PROBLEM TO WORK ON: When you reach the line that contains "Cu2O5S2Sc2Sr3; I4/mmm, No." in the data below, start reproducing lines exactly, and stop after the line that contains "sodium iodide (NaI);".

DATA SHOWN:
○ ○ ○ ○ ○ ○ ○

DFT results

crystal; symmetry; system; experimental value; theory; remark; result
rubidium metaborate (RbBO2); R-3c, No. 167; -; a = 13.157, c = 7.743 Å (293 K); revPBE; -; "lattice constant a 13.484 Å; lattice constant c 8.407 Å"
rocksalt calcium sulphide; Fm-3m, No. 225; -; zone-centre TO phonon 229 cm⁻¹; RPBE; -; TO phonon at Γ 199 cm⁻¹
BaHgSe2; Pmc21; on the r2SCAN+rVV10 structure; band gap 1.56 eV (optical diffuse reflectance spectroscopy); G0W0 from PBE; -; calculated band gap 1.68 eV
Ag2PdO2; Immm; -; -; PBE; -; formation energy -0.19 eV per atom
Sr2Co2O5; Ima2; -; -; r2SCAN+U; -; magnetic moment 0.22 μB per atom
diopside (CaMgSi2O6); C2/c; -; -; HSEsol; -; calculated band gap 7.03 eV
cesium cadmium telluride Cs2Cd3Te4; Ibam, No. 72; -; -; RPBE; -; formation energy -0.76 eV per atom
delta-cesium tin triiodide; -; -; -; r2SCAN, corrected for spin-orbit coupling; -; formation energy -1.05 eV per atom
wurtzite zinc(II) oxide; -; -; band gap 3.4 eV (0 K); HSE06+D3; -; calculated band gap 2.56 eV
delafossite copper indium oxide; R-3m, No. 166; -; -; BLYP; the highest of several in any direction; LO phonon at Γ 640 cm⁻¹
Cu2O5S2Sc2Sr3; I4/mmm, No. 139; -; -; vdW-DF3-opt2; -; formation energy -2.61 eV per atom
strontium bismuth oxide SrBi2O6; P-31m, No. 162; -; a = 5.541, c = 5.34 Å (diffraction); PBE; -; "lattice constant a 5.642 Å; lattice constant c 5.444 Å"
scandium germanide Sc5Ge3; P63/mcm, No. 193; -; -; PET-OMATPES (a learned potential that was trained on r2SCAN), at its own relaxed structure and not DFT's; -; volume 20.2 Å³ per atom
CaMgSi; Pnma; -; a = 7.475, b = 4.427, c = 8.315 Å (296 K, diffraction, on the paper's own axes); r2SCAN+D4; -; "lattice constant a 7.453 Å; lattice constant b 4.417 Å; lattice constant c 8.246 Å"
sodium iodide (NaI); Fm-3m, No. 225; -; band gap 5.9 eV (at an uncertain temperature); r2SCANh; -; calculated least direct gap 4.99 eV
scheelite-type barium molybdate; -; -; -; LDA; of the electrons alone, at long wavelengths; "refractive index 1.95; birefringence 0.000815"
rocksalt potassium bromide; Fm-3m, No. 225; -; shear modulus 8 GPa (polycrystal, 97% dense), Young's modulus 26.9 GPa (cubic, single crystal), Poisson's ratio 0.3 (rocksalt), C11 34.5 GPa (293 K), C12 5.8 GPa (adiabatic); revPBE+D3; -; "isotropic shear modulus 7.73 GPa; isotropic Young's modulus 19.7 GPa; isotropic Poisson's ratio 0.272; elastic constant C11 37.5 GPa; elastic constant C12 2.8 GPa; elastic constant C13 2.8 GPa"
α-tin; Fd-3m, No. 227; -; band gap 0 eV (at an unstated temperature); RPBE; -; calculated band gap 0.00 eV
columbite cobalt niobate; -; -; a = 14.134, b = 5.702, c = 5.038 Å (orthorhombic columbite, 2.5 K, Pbcn setting, diffraction, on the paper's own axes); revPBE+D3; D3 may have made this false; "lattice constant a 14.108 Å; lattice constant b 5.745 Å; lattice constant c 5.036 Å"
K2Ca(CO3)2; R-3m; -; a = 5.38, c = 18.12 Å (bütschliite); LAK; -; "lattice constant a 5.375 Å; lattice constant c 17.929 Å"
europium(II) oxide (EuO); Fm-3m, No. 225; -; C11 190 GPa (ultrasonic velocity), C12 42.5 GPa (78 K); HSE06+D3; -; "isotropic shear modulus 66.0 GPa; isotropic Young's modulus 163 GPa; isotropic Poisson's ratio 0.232; elastic constant C11 216 GPa; elastic constant C12 44.2 GPa; elastic constant C13 44.2 GPa"
beryllium aluminum oxide (BeAl2O4); Pnma, No. 62; with r2SCAN cell and atomic positions; band gap 9.0 eV (chrysoberyl, single crystal); mTASK; -; calculated least direct gap 9.25 eV
strontianite (strontium carbonate); Pnma, No. 62; -; -; optB86b-vdW; -; "elastic constant C33 106 GPa; elastic constant C44 37.9 GPa; elastic constant C66 27.0 GPa"
SmScO3; Pnma; on the r2SCAN structure; SmScO3 (Pnma): band gap 5.55 eV (film, ellipsometry); HSE06; 4f levels left out; calculated band gap 6.23 eV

○ ○ ○ ○ ○ ○ ○

SOLUTION TO THE PROBLEM:
Cu2O5S2Sc2Sr3; I4/mmm, No. 139; -; -; vdW-DF3-opt2; -; formation energy -2.61 eV per atom
strontium bismuth oxide SrBi2O6; P-31m, No. 162; -; a = 5.541, c = 5.34 Å (diffraction); PBE; -; "lattice constant a 5.642 Å; lattice constant c 5.444 Å"
scandium germanide Sc5Ge3; P63/mcm, No. 193; -; -; PET-OMATPES (a learned potential that was trained on r2SCAN), at its own relaxed structure and not DFT's; -; volume 20.2 Å³ per atom
CaMgSi; Pnma; -; a = 7.475, b = 4.427, c = 8.315 Å (296 K, diffraction, on the paper's own axes); r2SCAN+D4; -; "lattice constant a 7.453 Å; lattice constant b 4.417 Å; lattice constant c 8.246 Å"
sodium iodide (NaI); Fm-3m, No. 225; -; band gap 5.9 eV (at an uncertain temperature); r2SCANh; -; calculated least direct gap 4.99 eV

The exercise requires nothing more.